■ **The task**
Among the records that follow, set down only the lines from the one containing "Cd 2.954 -11.811 8.734" to the one containing "Se -1.458 -13.349 10.111", both included, exactly.

■ **Records drawn from a dataset**
---
Relaxed crystal structures

V2O(AsO4) (C2/m), relaxed in r2SCAN:
{"group": "C2/m", "cell": {"a": 13.538, "b": 5.574, "c": 5.547, "beta": 113.59}, "sites": [["V", "2a", 0, 0, 0], ["V", "2c", 0, 0, 0.5], ["V", "4e", 0.25, 0.25, 0], ["As", "4i", 0.3752, 0, 0.6201], ["O", "4i", 0.127, 0, 0.9021], ["O", "4i", 0.2882, 0, 0.768], ["O", "4i", 0.3197, 0, 0.2892], ["O", "8j", 0.0528, 0.2456, 0.2978]]}

Co2O(AsO4) (I41/amd), relaxed in r2SCAN:
{"group": "I4_1/amd", "origin": 2, "cell": {"a": 5.516, "c": 12.224}, "sites": [["Co", "8c", 0, 0, 0], ["As", "4b", 0, 0.25, 0.375], ["O", "4a", 0, 0.75, 0.125], ["O", "16h", 0, -0.0094, 0.3032]]}
Relaxed crystal structures

Rb2TeBr6 (Fm-3m), relaxed in r2SCAN:
{"group": "Fm-3m", "cell": {"a": 10.874}, "sites": [["Rb", "8c", 0.25, 0.25, 0.25], ["Te", "4a", 0, 0, 0], ["Br", "24e", 0.2497, 0, 0]]}

Rb2SeF6 (Fm-3m), relaxed in r2SCAN:
{"group": "Fm-3m", "cell": {"a": 8.644}, "sites": [["Rb", "8c", 0.25, 0.25, 0.25], ["Se", "4a", 0, 0, 0], ["F", "24e", 0.2249, 0, 0]]}

Cs2SeF6 (Fm-3m), no spin, relaxed in r2SCAN:
{"group": "Fm-3m", "cell": {"a": 9.106}, "sites": [["Cs", "8c", 0.25, 0.25, 0.25], ["Se", "4a", 0, 0, 0], ["F", "24e", 0.2139, 0, 0]]}

Cs2TeF6 (R3m), relaxed in r2SCAN:
{"group": "R3m", "cell": {"a": 6.775, "c": 15.722}, "sites": [["Cs", "3a", 0, 0, 0.252], ["Cs", "3a", 0, 0, 0.7442], ["Te", "3a", 0, 0, -0.0139], ["F", "9b", 0.1279, -0.1279, 0.0682], ["F", "9b", -0.1705, 0.1705, -0.0619]]}

Cs2TeF6 (P3m1), relaxed in r2SCAN:
{"group": "P3m1", "cell": {"a": 6.662, "c": 4.744}, "sites": [["Cs", "1b", "1/3", "2/3", 0.7], ["Cs", "1c", "2/3", "1/3", 0.2958], ["Te", "1a", 0, 0, -0.0644], ["F", "3d", 0.1316, -0.1316, 0.2058], ["F", "3d", -0.1764, 0.1764, -0.2046]]}

Li2TeF6 (P31m), relaxed in r2SCAN:
{"group": "P31m", "cell": {"a": 5.289, "c": 4.225}, "sites": [["Li", "2b", "1/3", "2/3", 0.505], ["Te", "1a", 0, 0, -0.0776], ["F", "3c", 0.2813, 0, 0.2283], ["F", "3c", 0.6123, 0, 0.7348]]}

Cs2SF6 (R3m), no spin, relaxed in r2SCAN:
{"group": "R3m", "cell": {"a": 6.476, "c": 15.169}, "sites": [["Cs", "3a", 0, 0, 0.252], ["Cs", "3a", 0, 0, 0.7464], ["S", "3a", 0, 0, -0.0075], ["F", "9b", 0.1225, -0.1225, 0.0616], ["F", "9b", -0.1546, 0.1546, -0.0726]]}

Rb2SF6 (R3m), relaxed in r2SCAN:
{"group": "R3m", "cell": {"a": 6.098, "c": 14.493}, "sites": [["Rb", "3a", 0, 0, 0.252], ["Rb", "3a", 0, 0, 0.7477], ["S", "3a", 0, 0, -0.004], ["F", "9b", 0.1336, -0.1336, 0.0694], ["F", "9b", -0.1571, 0.1571, -0.0751]]}

Cs2SCl6 (Fm-3m), no spin, relaxed in r2SCAN:
{"group": "Fm-3m", "cell": {"a": 10.313}, "sites": [["Cs", "8c", 0.25, 0.25, 0.25], ["S", "4a", 0, 0, 0], ["Cl", "24e", 0.2269, 0, 0]]}

Rb2TeI6 (Fm-3m), relaxed in r2SCAN:
{"group": "Fm-3m", "cell": {"a": 11.775}, "sites": [["Rb", "8c", 0.25, 0.25, 0.25], ["Te", "4a", 0, 0, 0], ["I", "24e", 0.2504, 0, 0]]}
Relaxed structures: CdZnSe2

In CdZnSe2, one Se atom in 16 was replaced by S or Sb. All runs used one cell of 32 atoms, in which the atoms and the lattice relaxed.

CdZnSe2 (I-42d), relaxed in r2SCAN:
{"group": "I-42d", "cell": {"a": 5.925, "c": 11.662}, "sites": [["Cd", "4a", 0, 0, 0], ["Se", "8d", 0.2221, 0.75, 0.625], ["Zn", "4b", 0, 0, 0.5]]}

S substituting for Se in CdZnSe2 (I-42d), 1 in 16, relaxed in r2SCAN:
32
Lattice="-5.908 -5.9092 -0.0051 5.908 -5.9092 0.0051 0.0101 -5.9092 11.6244" pbc="T T T"
Zn -2.947 -8.85 0.022
Cd -0.017 -5.917 0.034
Se -1.625 -10.339 1.466
Se -4.268 -7.364 1.468
Se 1.635 -7.406 1.475
Se -1.672 -4.433 1.475
Zn 2.961 -5.917 2.91
Cd -0.002 -2.957 2.901
Cd 0.034 -8.91 2.96
Zn -3.01 -5.868 2.966
S 1.481 -10.509 4.36
Se -1.479 -7.22 4.351
Se 4.44 -7.22 4.37
Se 1.481 -4.598 4.36
Zn 0.064 -11.777 5.749
Cd -2.945 -8.866 5.815
Cd 2.928 -8.91 5.761
Zn 0 -5.917 5.811
Se 1.322 -13.273 7.247
Se -1.275 -10.342 7.24
Se 1.326 -7.406 7.246
Se 4.587 -10.339 7.255
Zn 0 -14.759 8.694
Cd -2.93 -11.826 8.682
Cd 2.954 -11.811 8.734
Zn 0.016 -8.869 8.723
Se -4.417 -10.175 10.133
Se -1.468 -13.457 10.17
Se 1.48 -10.175 10.207
Se -1.468 -7.551 10.17
Cd -5.89 -11.811 11.606
Zn -2.952 -8.869 11.617

S substituting for Se in CdZnSe2 (I-42d), 1 in 16, relaxed in PBEsol:
32
Lattice="-5.8626 -5.8637 -0.0045 5.8626 -5.8637 0.0045 0.0089 -5.8637 11.5566" pbc="T T T"
Zn -2.924 -8.782 0.023
Cd -0.016 -5.872 0.034
Se -1.607 -10.26 1.458
Se -4.24 -7.306 1.461
Se 1.618 -7.35 1.466
Se -1.655 -4.4 1.467
Cd 0.034 -8.842 2.943
Zn 2.938 -5.872 2.893
Cd -0.003 -2.934 2.884
Zn -2.989 -5.821 2.952
S 1.469 -10.421 4.335
Se -1.468 -7.17 4.325
Se 4.406 -7.17 4.345
Se 1.469 -4.557 4.335
Zn 0.064 -11.684 5.714
Cd 2.903 -8.842 5.727
Cd -2.922 -8.798 5.782
Zn 0 -5.872 5.777
Se 1.315 -13.17 7.204
Se -1.27 -10.264 7.198
Se 4.545 -10.26 7.211
Se 1.32 -7.35 7.204
Zn -0.001 -14.645 8.642
Cd -2.909 -11.736 8.631
Cd 2.93 -11.72 8.683
Zn 0.014 -8.801 8.673
Se -1.458 -13.349 10.111
Se -4.384 -10.101 10.073
Se 1.468 -10.101 10.149
Se -1.458 -7.489 10.111
Cd -5.846 -11.72 11.539
Zn -2.93 -8.801 11.549

Sb substituting for Se in CdZnSe2 (I-42d), 1 in 16, spin-polarized, relaxed in r2SCAN:
32
Lattice="-5.9019 -5.9124 0.0114 5.9019 -5.9124 -0.0114 -0.0224 -5.9124 11.8826" pbc="T T T"
Zn 2.97 -8.852 0.007
Cd 5.879 -5.931 0.026
Se -4.263 -7.456 1.443
Se 1.656 -7.344 1.447
Se -1.577 -4.433 1.434
Se -1.672 -10.34 1.467
Zn -2.924 -5.939 2.827
Cd -0.021 -8.81 2.893
Zn 2.952 -5.9 2.969
Cd -0.002 -2.955 2.986
Se -1.502 -7.211 4.445
Sb 1.467 -10.533 4.453
Se 4.436 -7.211 4.462
Se 1.467 -4.605 4.453
Cd -2.966 -8.868 5.931
Zn -0.018 -5.9 5.937
Cd 2.955 -8.81 6.013
Zn -0.044 -11.852 6.091
Se 4.606 -10.34 7.439
Se 1.295 -13.369 7.475
Se -1.39 -10.345 7.484
Se 1.278 -7.344 7.459
Cd 2.957 -11.844 8.868
Zn -0.036 -8.852 8.9
Zn -0.004 -14.818 8.973
Cd -3.007 -11.809 8.992
Se 1.469 -10.189 10.31
Se -1.495 -13.475 10.4
Se -1.495 -7.553 10.4
Se -4.459 -10.189 10.49
Cd 0.017 -11.809 11.809
Zn 2.916 -8.906 11.816

Sb substituting for Se in CdZnSe2 (I-42d), 1 in 16, spin-polarized, relaxed in PBEsol:
32
Lattice="-5.856 -5.8634 0.0107 5.856 -5.8634 -0.0107 -0.0209 -5.8634 11.8139" pbc="T T T"
Zn 2.947 -8.777 0.009
Cd 5.832 -5.882 0.03
Se -4.233 -7.395 1.436
Se 1.637 -7.285 1.443
Se -1.557 -4.392 1.427
Se -1.656 -10.253 1.46
Zn -2.895 -5.89 2.807
Cd -0.022 -8.74 2.88
Zn 2.931 -5.853 2.954
Cd 0.001 -2.928 2.972
Sb 1.456 -10.449 4.428
Se -1.491 -7.155 4.418
Se 4.403 -7.155 4.437
Se 1.456 -4.564 4.428
Cd -2.944 -8.792 5.893
Zn -0.019 -5.853 5.901
Cd 2.934 -8.74 5.975
Zn -0.049 -11.753 6.059
Se 1.29 -13.258 7.43
Se -1.387 -10.256 7.439
Se 4.568 -10.253 7.395
Se 1.276 -7.285 7.412
Cd 2.936 -11.746 8.814
Zn -0.035 -8.777 8.846
Zn -0.001 -14.697 8.924
Cd -2.984 -11.711 8.938
Se 1.458 -10.11 10.247
Se -1.482 -13.358 10.34
Se -1.482 -7.484 10.34
Se -4.422 -10.11 10.432
Cd 0.019 -11.711 11.741
Zn 2.892 -8.833 11.745

Relaxed surfaces of CuCrP2Se6 (C2)

Miller indices refer to the conventional cell with roughly a = 6.3 Å, b = 10.8 Å, c = 7.2 Å, beta = 106.3°. A slab's termination, or an adsorbate's site, needn't be the most stable one. Unless it was free, the lattice is the bulk crystal's, which may come from another functional.

A (001) slab (2 Cr, 2 Cu, 4 P and 12 Se atoms, net moment 6 μB), relaxed in r2SCAN+rVV10 with the first 8 atoms held:
20
Lattice="6.2064 0 0 -3.105 5.3739 0 0 0 24.1974" pbc="T T F"
P 3.142 1.767 9.875
Se -0.927 1.839 10.404
Se 2.015 3.581 10.411
Se -0.973 5.256 10.398
Se 0 0.09 13.787
Se 3.262 1.839 13.8
Se 0.037 3.509 13.793
P 2.134 0.022 14.322
Se 1.01 1.839 7.139
Se -1.937 3.584 7.149
Se 1.041 5.26 7.141
P 3.142 1.772 7.677
Cu 6.19 0.009 8.779
Cr 0.042 3.557 8.772
Cr -0.966 1.81 15.425
Cu 2.077 3.636 15.419
P 2.13 0.019 16.52
Se -1.98 3.51 17.048
Se 4.266 0.093 17.057
Se 1.006 1.832 17.058

Relaxed structures: V2CoNiSi2

One point defect at a time was put into V2CoNiSi2: Ni vacancy; Si-on-Ni antisite; V-on-Ni antisite. The perfect cell has 24 atoms. Its lattice was held, and the atoms relaxed.

A neutral Ni vacancy in V2CoNiSi2 (R-3m), 24-atom cell, spin-polarized, relaxed in r2SCAN:
{"group": "R-3m", "cell": {"a": 7.731, "c": 18.844}, "sites": [["Co", "3b", 0, 0, 0.5], ["Co", "9d", 0, 0.5, 0.5], ["Ni", "9e", 0, 0.5, 0], ["Si", "6c", 0, 0, 0.138], ["Si", "18h", 0.0009, 0.5005, 0.8771], ["V", "6c", 0, 0, 0.3766], ["V", "18h", 0.0525, 0.5262, 0.6228]]}

A neutral Ni vacancy in V2CoNiSi2 (R-3m), 24-atom cell, spin-polarized, relaxed in PBEsol:
{"group": "R-3m", "cell": {"a": 7.563, "c": 19.451}, "sites": [["Co", "3a", 0, 0, 0], ["Co", "9e", 0, 0.5, 0], ["Ni", "9d", 0, 0.5, 0.5], ["Si", "6c", 0, 0, 0.3633], ["Si", "18h", 0.0007, 0.5003, 0.3805], ["V", "6c", 0, 0, 0.123], ["V", "18h", 0.0551, 0.5276, 0.1209]]}

A neutral Si-on-Ni antisite in V2CoNiSi2 (R-3m), 24-atom cell, spin-polarized, relaxed in r2SCAN:
{"group": "R-3m", "cell": {"a": 7.731, "c": 18.844}, "sites": [["Co", "3b", 0, 0, 0.5], ["Co", "9d", 0, 0.5, 0.5], ["Ni", "9e", 0, 0.5, 0], ["Si", "3a", 0, 0, 0], ["Si", "6c", 0, 0, 0.1336], ["Si", "18h", 0.0005, 0.5002, 0.8753], ["V", "6c", 0, 0, 0.3779], ["V", "18h", 0.0006, 0.5003, 0.6235]]}

A neutral Si-on-Ni antisite in V2CoNiSi2 (R-3m), 24-atom cell, spin-polarized, relaxed in PBEsol:
{"group": "R-3m", "cell": {"a": 7.563, "c": 19.451}, "sites": [["Co", "3a", 0, 0, 0], ["Co", "9e", 0, 0.5, 0], ["Ni", "9d", 0, 0.5, 0.5], ["Si", "3b", 0, 0, 0.5], ["Si", "6c", 0, 0, 0.3698], ["Si", "18h", 0.0004, 0.5002, 0.3771], ["V", "6c", 0, 0, 0.1212], ["V", "18h", 0.0064, 0.5032, 0.1205]]}

A neutral V-on-Ni antisite in V2CoNiSi2 (R-3m), 24-atom cell, spin-polarized, relaxed in r2SCAN (doubtful):
{"group": "R-3m", "cell": {"a": 7.731, "c": 18.844}, "sites": [["Co", "3b", 0, 0, 0.5], ["Co", "9d", 0, 0.5, 0.5], ["Ni", "9e", 0, 0.5, 0], ["Si", "6c", 0, 0, 0.1312], ["Si", "18h", 0.002, 0.501, 0.8746], ["V", "3a", 0, 0, 0], ["V", "6c", 0, 0, 0.379], ["V", "18h", 0.0101, 0.505, 0.6204]]}

A neutral V-on-Ni antisite in V2CoNiSi2 (R-3m), 24-atom cell, spin-polarized, relaxed in PBEsol:
{"group": "R-3m", "cell": {"a": 7.563, "c": 19.451}, "sites": [["Co", "3a", 0, 0, 0], ["Co", "9e", 0, 0.5, 0], ["Ni", "9d", 0, 0.5, 0.5], ["Si", "6c", 0, 0, 0.3716], ["Si", "18h", 0.0007, 0.5003, 0.3765], ["V", "3b", 0, 0, 0.5], ["V", "6c", 0, 0, 0.1207], ["V", "18h", 0.0112, 0.5056, 0.1191]]}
---
■ **Result of this task**
Cd 2.954 -11.811 8.734
Zn 0.016 -8.869 8.723
Se -4.417 -10.175 10.133
Se -1.468 -13.457 10.17
Se 1.48 -10.175 10.207
Se -1.468 -7.551 10.17
Cd -5.89 -11.811 11.606
Zn -2.952 -8.869 11.617

S substituting for Se in CdZnSe2 (I-42d), 1 in 16, relaxed in PBEsol:
32
Lattice="-5.8626 -5.8637 -0.0045 5.8626 -5.8637 0.0045 0.0089 -5.8637 11.5566" pbc="T T T"
Zn -2.924 -8.782 0.023
Cd -0.016 -5.872 0.034
Se -1.607 -10.26 1.458
Se -4.24 -7.306 1.461
Se 1.618 -7.35 1.466
Se -1.655 -4.4 1.467
Cd 0.034 -8.842 2.943
Zn 2.938 -5.872 2.893
Cd -0.003 -2.934 2.884
Zn -2.989 -5.821 2.952
S 1.469 -10.421 4.335
Se -1.468 -7.17 4.325
Se 4.406 -7.17 4.345
Se 1.469 -4.557 4.335
Zn 0.064 -11.684 5.714
Cd 2.903 -8.842 5.727
Cd -2.922 -8.798 5.782
Zn 0 -5.872 5.777
Se 1.315 -13.17 7.204
Se -1.27 -10.264 7.198
Se 4.545 -10.26 7.211
Se 1.32 -7.35 7.204
Zn -0.001 -14.645 8.642
Cd -2.909 -11.736 8.631
Cd 2.93 -11.72 8.683
Zn 0.014 -8.801 8.673
Se -1.458 -13.349 10.111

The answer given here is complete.